This week is a great time to be a comedy junkie in NYC, because we're getting ready for the 9th Annual Del Close Improv Marathon, named after the man widely appreciated as the originator of long-form improv. I love this stuff, because anyone who can head onto a stage and weave an hourlong musical out of nothing more than a suggestion (in a recent show, it was "the smallest vampire in Sheboygan") is someone I want to know. Improv groups from all over North America are coming here to do this for 55 straight hours at three different venues, and I'm going to sneak away for as much of it as possible after I herd the boys into their bedroom for the night.
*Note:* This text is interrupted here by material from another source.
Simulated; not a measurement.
{"formula": "La2YAu2", "space_group": "P4/mbm", "property": "optical response and colour of a metal", "method": {"name": "r²SCAN", "program": "dft", "known_error": "In our tests on 21 metals, its reflectance near 633 nm missed the measured one by 4 percentage points in the median, but by 19 to 28 in copper, TiN and AuAl₂, and in an earlier test by 38 in VN."}, "notes": ["The spectrum is that of independent particles, without local fields or spin–orbit coupling. The free electrons' damping isn't calculated, but taken as 0.1 eV. The transitions between bands are smeared by 0.1 eV, and their lifetimes, which would smooth peaks and dips, are left out.", "A reflectance is a flat surface's at normal incidence, and the colour is that of its mirror reflection in daylight. They and ε are means over polarisations. The film is free-standing and has that mean ε, and the sunlight is AM1.5G. The sphere is far smaller than the wavelength, and a value for a range is a mean over photon energy.", "r²SCAN puts the filled d bands of Au too high, so any transitions from them begin too low, in a true metal by some tenths of an eV. r²SCAN misplaces the f levels of La, so the transitions from or to them are unreliable.", "The lowest plasmon is taken as the first energy at which ε₁ rises through zero with an ε₂ under 2, or under 5 if that zero is sharp. The strongest peak of energy loss can lie far higher. Over 8 eV ε₁ often grazes zero, so the plasmon can be many eV wide, and another zero could have counted. Its energy hasn't been tested against measurement."], "values": {"unscreened_plasma_energy_of_free_electrons_eV": 2.66, "least_unscreened_plasma_energy_over_polarisations_eV": 2.58, "polarisation_of_plasmon_and_onset": "none, as they are those of the mean ε", "lowest_plasmon_eV": 11.77, "interband_onset_eV": null, "reflectance_percent": {"450 nm": 55, "550 nm": 57, "633 nm": 64, "650 nm": 65}, "permittivity_at_633_nm": {"ε1": -9.0, "ε2": 11}, "interband_ε2": {"0.5 eV": 92, "0.75 eV": 52, "1 eV": 47, "1.25 eV": 40, "1.5 eV": 21, "2 eV": 10, "3 eV": 4.4, "5 eV": 6.0}, "plasmonic_quality_−ε1/ε2_at_633_nm": 0.83, "colour_CIELAB": {"L*": 81, "a*": 2, "b*": 4, "C*": 4}, "sunlight_absorbed_by_an_opaque_piece_percent": 36, "daylight_through_a_10_nm_film_percent": 38, "width_of_hyperbolic_range_eV": 0.0, "absorption_of_a_small_sphere_in_water_um2_per_um3": {"400 to 700 nm": 34, "700 to 1350 nm": 4.5}, "mean_interband_ε2_from_800_to_2500_nm": 47}, "structure": {"cell": {"a": 8.395, "c": 4.006}, "sites": [["La", "4g", 0.1658, 0.6658, 0], ["Y", "2b", 0, 0, 0.5], ["Au", "4h", 0.3677, 0.8677, 0.5]], "relaxed_in": "r²SCAN", "starting_structure": "a calculated one from the Alexandria database"}, "ground_state": {"method": "r²SCAN", "program": "dft", "energy_above_hull_meV_per_atom": 38, "magnetic_order": "none"}, "notes_on_the_results": {"notes": ["The free electrons' plasma energy is 2.66 eV (2.6 across c and 2.8 along c). The mean ε₁ first rises through zero at 3.25 eV, but with an ε₂ of 3.6 that is too damped to count as a plasmon. With such a loss a zero counts only if its width is under a fifth of its energy, and this one's width is 0.70 eV. The lowest zero that is sharp, or has little loss, is the plasmon at 11.77 eV. By axis, the lowest plasmons are: none under 8 eV (a zero at 0.27 eV is too damped) across c and 3.27 eV along c.", "Up to 8 eV, the mean ε₂ of the transitions between bands has a local peak of 8.1 at 5.8 eV. It is already over 1 at 0.3 eV, the lowest energy that is looked at, so no onset is given. A clear window, in which it stays under 1 just above the plasmon, is looked for only where the plasmon lies under 5 eV.", "At 633 nm, by axis, ε is −6.0 + 11i across c and −15 + 11i along c. Depending on the polarisation, it reflects 58% across c and 75% along c, a contrast of 17 points.", "Between 0.5 and 5 eV, a small sphere of it in water absorbs with its most prominent peak at 3.04 eV, where its cross-section for each volume is 70 μm² per μm³ and ε is −2.6 + 4.2i for the polarisation that absorbs most. The sphere's plasmon needs ε₁ near −3.5 and a small ε₂.", "From 5.32 eV to 5.83 eV, ε₁ is negative for one polarisation and positive for another, and that is the widest of several such stretches. But to count as hyperbolic it has to be larger in size than ε₂ in both, and no such range is 0.05 eV wide. Within that stretch it comes nearest at 5.70 eV, where ε is 1.6 + 8.0i across c and −1.7 + 7.9i along c."]}, "run_times": {"this_property": ["r²SCAN single point with independent-particle optics (10 atoms, 216 k-points, 207 bands, k·p interpolation between the k-points): 2.5 min on 4 vCPUs (AMD EPYC)."]}}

I performed a lot of improv back in the day, but it was short-form stuff, the sort of thing you see on "Whose Line Is It Anyway?" when they tell you what the game is and you have to come up with zingers. And that's fine, although long-form devotees regard it with the same esteem as they might a steaming horse turd, or Alberto Gonzalez. In long-form you know absolutely nothing, and you have to recognize when the game asserts itself and go with it. It's hard as hell for us adults and our ossified minds, but for little boys it's just another day. So whenever I perform it (and am convinced I am suckiest sucker that ever sucked) I am inspired by my children, who can take a crib mattress and an old keyboard and build a ship for two space mice on an intergalactic mission to recover a valuable hunk of space cheese.
Also, somewhat relatedly: The other night I was on my way to the theater, which is in Chelsea, when I crossed paths with a young street tuff peacocking his way down the boulevard. He looked at my light-green polo shirt, khaki shorts, and sandals, looked me straight in the eye, and said, "Get this old FAGGOT."
Naturally, I was deeply offended. Who the fuck's he calling "old"?